Even as the U.S. formally ends the Iraq war and combat troops prepare to exit by Dec. 31, it’s safe to say that many Americans remain conflicted about the nine-year war waged in that country.
They’re proud of the job done by our military – often under tremendously dangerous and uncomfortable conditions. Despite the fact that no weapons of mass destruction were found, few were sad to see the demise of Saddam Hussein and his thuggish dictatorship. And it’s possible to trace the stirrings of the Arab Spring to the fledgling democracy in Iraq.
Yet many can’t help but wonder if it was all worth the high price paid in blood and treasure.
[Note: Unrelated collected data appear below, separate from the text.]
| crystal | space group | system | experiment | functional | remark | highest phonon wavenumber at q = 0 (without LO–TO splitting) [cm^-1] |
|---|---|---|---|---|---|---|
| Pd3Zn | Pm-3m | +1.5% biaxial strain in the (001) plane, other dimensions held | - | r2SCAN | without LO-TO splitting | 207 |
| CsLuS2 | P63/mmc | - | - | PBEsol | without LO-TO splitting | 284 |
| CsTlCaBrI$_3$ | Imm2 | - | - | r2SCAN | without LO-TO splitting | 228 |
| LaIrGe$_2$Sn | I4mm | - | - | rev-vdW-DF2 | without LO-TO splitting | 240 |
| Cd$_2$Be$_2$S$_3$Se | R3m | - | - | r2SCAN | without LO-TO splitting | 614 |
| Cs2SrZnI2Br4 | I4/mmm | - | - | MACE-MPA-0 (machine-learned potential) | without LO-TO splitting | 158 |
| Sc$_4$Se$_3$SCl$_4$ | Fmm2 | (001) in-plane biaxial strain of +2% | - | SevenNet-l3i5+D3(BJ) (machine-learned potential) | without LO-TO splitting | 306 |
| BaBeSiO$_4$ | Cm | - | - | PBEsol | without LO-TO splitting | 953 |
| iron chromium sulfide (FeCr$_2$S$_4$) | C2/m | (001) in-plane biaxial strain of -0.8% | unstrained FeCr2S4 (cubic spinel, Fd-3m): highest zone-centre phonon 380 cm⁻¹ (single crystal, FIR reflectivity) | r2SCAN | without LO-TO splitting | 450 |
| Hf$_2$WSe$_2$Te$_4$ | P3m1 | - | - | r²SCAN+rVV10 | without LO-TO splitting | 229 |
| chalcopyrite ZnSnP$_2$ | - | +1.6% [001] uniaxial strain, lateral dimensions fixed | - | HSE06 | without LO-TO splitting | 354 |
| potassium niobium fluoride (KNbF$_6$) | Fm$\bar{3}$m | - | - | PBEsol | without LO-TO splitting | 671 |
| intermetallic SrAg$_5$ | F$\bar{4}$3m | - | - | HSE06 | without LO-TO splitting | 201 |
| NaTaOCl4 | C2 | - | - | HSE06+D3(BJ) | without LO-TO splitting | 559 |
| VTe2 | P-6m2 | - | - | rVV10 | without LO-TO splitting | 273 |
| CO$_2$ | Pnma | at 3 GPa | CO2 (alpha-CO2 (cubic), Pa-3): highest zone-centre phonon 2344 cm⁻¹ (film, 65 K, infrared transmission spectroscopy) | rVV10 | without LO-TO splitting | 2335 |
| intermetallic Ta$_2$RhPd | P4/mmm | - | - | HSE06 | without LO-TO splitting | 201 |
| strontium vanadium fluoride (SrVF$_6$) | R$\bar{3}$m | - | - | SevenNet-l3i5+D3(BJ) (machine-learned potential) | without LO-TO splitting | 584 |
| ordered In$_{0.5}$Ga$_{0.5}$Se | P3m1 | at 1 GPa | - | HSE06+D3 | without LO-TO splitting | 277 |
| Mg3RhAl3Si2 | P-62m | - | - | PET-OMat-S (machine-learned potential) | without LO-TO splitting | 329 |
| hafnium nickel silicide (HfNi$_2$Si$_2$) | I4/mmm | in the TiNi$_2$Si$_2$ lattice | - | HISS | without LO-TO splitting | 552 |
| rhombohedral S | - | - | highest zone-centre phonon 471 cm⁻¹ (183 K, Raman) | HSE06+D3 | without LO-TO splitting | 498 |
| Cs2BiOF5 | I4mm | - | - | PBEsol | without LO-TO splitting | 671 |
| VAgGa2 | P4/mmm | - | - | PET-OMAD-S (machine-learned potential) | without LO-TO splitting | 257 |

Almost 4,500 Americans – many with links to Joint Base Lewis-McChord – and more than 100,000 Iraqis were killed. Iraq is rid of Hussein, but still unstable and torn by sectarian violence. The U.S. spent more than
$800 billion on the war, but there will be ongoing costs caring for the more than 32,000 U.S. troops who were wounded.
About 20 percent of those injuries involved serious brain or spinal trauma. And the total does not include psychological injuries – including post-traumatic stress disorder and depression – that have contributed to unusually high rates of suicide among the military. Some estimates suggest that about 30 percent of those returning from war zones will experience at least some psychological problems.
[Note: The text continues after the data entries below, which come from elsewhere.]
Calculations on Na2Te (Fm-3m) (+2.4% uniaxial strain along [111], other dimensions held) with PBE+D3(BJ) (remark: doubtful: the cell isn't fully relaxed) yield an energy relative to the unstrained cell of 2.414 meV/atom and a uniaxial stress, positive in tension of 0.972 GPa.
Calculations on HfZrNi2Si4 (Pm) (under biaxial strain of -3% in the (001) plane) with PET-OMat-S (machine-learned potential) yield an energy relative to the unstrained cell of 14.85 meV/atom and a mean in-plane stress, positive in tension of -5.884 GPa.
With PET-MAD-S 1.6 (machine-learned potential), we obtain for CoNiSi4 (C2/m) (+3% uniaxial strain along [001]) an energy relative to the unstrained cell of 7.383 meV/atom and a uniaxial stress, positive in tension of 6.203 GPa.
With DFT (PBE), we obtain for Hg3Zn2Se2Te3 (R3m) (uniaxial [11-20] strain of +2.4%) an energy relative to the unstrained cell of 2.022 meV/atom and a uniaxial stress, positive in tension of 0.896 GPa.
Calculations on ordered MoSe0.5Te1.5 (P3m1) (uniaxial [11-20] strain of +1%) with PBE+D3(BJ) yield an energy relative to the unstrained cell of 0.926 meV/atom and a uniaxial stress, positive in tension of 1.291 GPa.
Calculations on LaYAl2O6 (I-42m) (-2% biaxial strain in the (001) plane) with DFT (PBE) yield an energy relative to the unstrained cell of 9.335 meV/atom and a mean in-plane stress, positive in tension of -7.001 GPa.
With DFT-LDA, we obtain for GeSi5N8 (Pm) (+1.6% biaxial strain in the (010) plane) an energy relative to the unstrained cell of 8.867 meV/atom and a mean in-plane stress, positive in tension of 8.411 GPa.
Calculations on cubic cesium zirconium iodide (under biaxial strain of +1.6% in the (001) plane) with DFT (PBEsol) yield an energy relative to the unstrained cell of 0.949 meV/atom and a mean in-plane stress, positive in tension of 0.217 GPa.
With DFT (PBEsol), we obtain for Sr2AlNbO6 (P4/mmm) (-3% biaxial strain in the (100) plane) an energy relative to the unstrained cell of 27.89 meV/atom and a mean in-plane stress, positive in tension of -13.08 GPa.
Calculations on hafnium silicate (P-6m2) (under biaxial strain of +1% in the (10-10) plane) with DFT (PBEsol) yield an energy relative to the unstrained cell of 1.631 meV/atom and a mean in-plane stress, positive in tension of 1.137 GPa.
Calculations on Ba10N5ClBr4 (R-3m) (uniaxial [11-20] strain of +2.25%) with DFT (PBEsol) yield an energy relative to the unstrained cell of 1.926 meV/atom and a uniaxial stress, positive in tension of 0.976 GPa.
With DFT (r2SCAN), we obtain for ScAl3O6 (Cm) ((100)-plane biaxial strain: +3.6%, cell clamped out of plane) an energy relative to the unstrained cell of 34.64 meV/atom and a mean in-plane stress, positive in tension of 14.33 GPa.
Calculations on Ag2PbAsI (P3m1) (under biaxial strain of +1.5% in the (0001) plane) with PBE+D3 yield an energy relative to the unstrained cell of 1.973 meV/atom and a mean in-plane stress, positive in tension of 0.764 GPa.
With PET-OMat-S (machine-learned potential), we obtain for ReO3-type tungsten trioxide (under biaxial strain of -0.8% in the (110) plane) an energy relative to the unstrained cell of 2.417 meV/atom and a mean in-plane stress, positive in tension of -3.429 GPa.
With r²SCAN+D4, we obtain for In2Ga2Sb3P (R3m) (+4.5% axial strain along [11-20] at fixed cross-section) (remark: doubtful) an energy relative to the unstrained cell of 15.94 meV/atom.
Calculations on 2H-tungsten diselenide ((0001)-plane biaxial strain: -4.5%, cell clamped out of plane) with r²SCAN+rVV10 yield an energy relative to the unstrained cell of 71.47 meV/atom and a mean in-plane stress, positive in tension of -13.50 GPa.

Calculated properties

H/Ge5/CH3 under 2.5% compressive strain with an electron density of 1.2×10¹³ cm⁻²
functional: Quantum ESPRESSO (PBE, charged gate)
Stark shift of the band gap: -36 meV
gate voltage: 1.98 V
capacitance-equivalent oxide thickness: 1.69 nm

CH3|Ge2Si2|H at +2.7% strain with 8×10¹² holes per cm²
functional: DFT (r2SCAN)
Stark shift of the band gap: 40 meV
capacitance-equivalent oxide thickness: 1.72 nm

Calculated properties

Q: What does DFT (r2SCAN) give for Li2Rh2GeO6 (C2/m)?
A: The ΔE_hull is 48 meV per atom, the cohesive energy per atom is 4.72 eV atom⁻¹ and the density is 5.83 g cm⁻³.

Less documented is the personal cost the war and multiple deployments have taken on soldiers and their families. Their lives were disrupted in ways that many might not have anticipated when they signed up, and the community’s support likely will be needed for years to come.
With the war in Afghanistan also drawing down and pressure mounting in Congress to cut military spending as part of deficit-reduction efforts, there’s little doubt that the size of the active-duty military will shrink and many of its members soon will re-enter the civilian world – to less-than-stellar job prospects.
The nation owes a debt to those who served – to care for the wounded and the families of those who were killed and to make veterans’ transition to civilian life as uncomplicated as possible.
The war may be officially over, but not the obligation we have to those who put their lives on the line and made the kinds of sacrifices the general American public wasn’t asked to make.